North Lanarkshire Council v KR  SAC (Civ) 38
http://www.scotcourts.gov.uk/docs/default-source/cos-general-docs/pdf-docs-for-opinions/2017-sac-(civ)-038.pdf?sfvrsn=0?(Sheriff Appeal Court, 15 December 2017)
Background: The appellant sought a permanence order under section 80 of the Adoption and Children (Scotland) Act 2007 with authority to adopt a four-year-old child, referred to as ‘Pamela’. The natural mother (KR) with parental rights and responsibilities for Pamela, struggles to cope with Pamela’s physical and emotional needs. She has Asperger’s Syndrome, is vulnerable and open to exploitation. With consent from KR, Pamela had been placed in foster care from birth. Pamela was later rehabilitated with her mother. KR required substantial support and prompting to carry out daily tasks and illustrated an inability to recognise risks to Pamela. In 2014, KR travelled to London with Pamela and was deemed a considerable risk. The appellants sought and were granted a Child Protection Order (CPO) and Pamela was placed into the care of her grandparents. Subsequently, another CPO was granted to place Pamela in foster care, where she continues to reside, now with prospective adopters. The appellants‘ social work department agreed to pursue an adoption order. KR was granted contact with Pamela once a week and has shown commitment and that she is capable of change illustrated in her session’s at Dr Puckering’s ‘Mellow Parenting’ classes. The respondents argued that the appellants social work department were often very unsympathetic and refused Dr Puckering’s request of allowing KR to bring Pamela to Mellow Parenting classes. The sheriff held that KR’s involvement with the Mellow Parenting course illustrated the capacity to change, and appellants failed to show that permanence was necessary in Pamela’s interests.
“There was however room for further intervention before a decision on permanence was taken and that remains the case. It has therefore not been established that the making of a permanence order with or without authority to adopt is necessary.”

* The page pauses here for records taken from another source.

orthorhombic IrPTe [Pbca, orthorhombic], point defect N_P, 1 in 8 by HSE06 (remark: doubtful: it includes the strain energy of another functional's geometry) → ΔE_sub 3.98 eV
Ag3F8 [P21/c], Hg substituting for Ag (site 1 of 2), 8.33% Hg by PBEsol → lattice parameter a 5.039 Å, lattice parameter b 11.38 Å, c lattice constant 7.573 Å, average distance from the impurity site to the 4 nearest atoms 2.246 Å, ΔV_atom/V_atom 0.545 %
tetragonal intermetallic SrMg2Rh2(100) slab [P4/mbm, tetragonal], 7.8 Å film by LDA (remark: doubtful: it includes the strain energy of another functional's geometry) → E_surf 1.48 J/m2
cubic intermetallic YAl4Sn [F-43m, cubic] by r²SCAN+SOC → density of states within about 0.4 eV of the Fermi energy 0.544 states/eV per atom
orthorhombic Ba3ZrTi2O9 (barium zirconium titanium oxide) [Amm2, orthorhombic], point defect F_O (next to 1 Ti), 1 in 18 by HSE06 → calculated largest energy gap near the Fermi level 3.409 eV, calculated energy separation between the highest filled and lowest empty states 0.000 eV
orthorhombic intermetallic ZrAgZnSn [Pmmm, orthorhombic], neutral point defect V_Zr, 32-atom cell, from the pure elements by r2SCAN → energy of formation 2.30 eV
orthorhombic intermetallic RhCoCuAl3(010) slab [Amm2, orthorhombic], 8.3 Å film by MS-B86bl (remark: doubtful: it includes the strain energy of another functional's geometry) → E_surf 1.63 J/m2
tetragonal intermetallic TiCu3Zn4 [P4/mmm, tetragonal], neutral point defect Zn_Ti, 32-atom cell by HSE06 → density of states within about 0.4 eV of the Fermi energy 0.315 states/eV per atom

Held: The Sheriff Appeal Court, refusing the appeal, agreed the petitioner failed to produce evidence sufficient to satisfy the high test imposed by s84 of 2007 Act and this failure was “pivotal”. The court, considered and refused the six grounds submitted by the appellants on the basis they could not vitiate the sheriff’s conclusions and found the Sheriff had conducted a holistic, global evaluation which is required, against the correct legal tests. The court recalled its recent general observations, in the case of City of Edinburgh Council v RO and RD, on the general duties incumbent on social workers, that intervention in the life of a child should be kept to a minimum, and they must consider what more they could do to avoid a more drastic form of order such as adoption. The court expressed concerns of the petitioner’s approach to the appeal and that their efforts would have been better directed to addressing the central issue of whether rebuilding and preservation of family ties can be achieved in Pamela’s interests.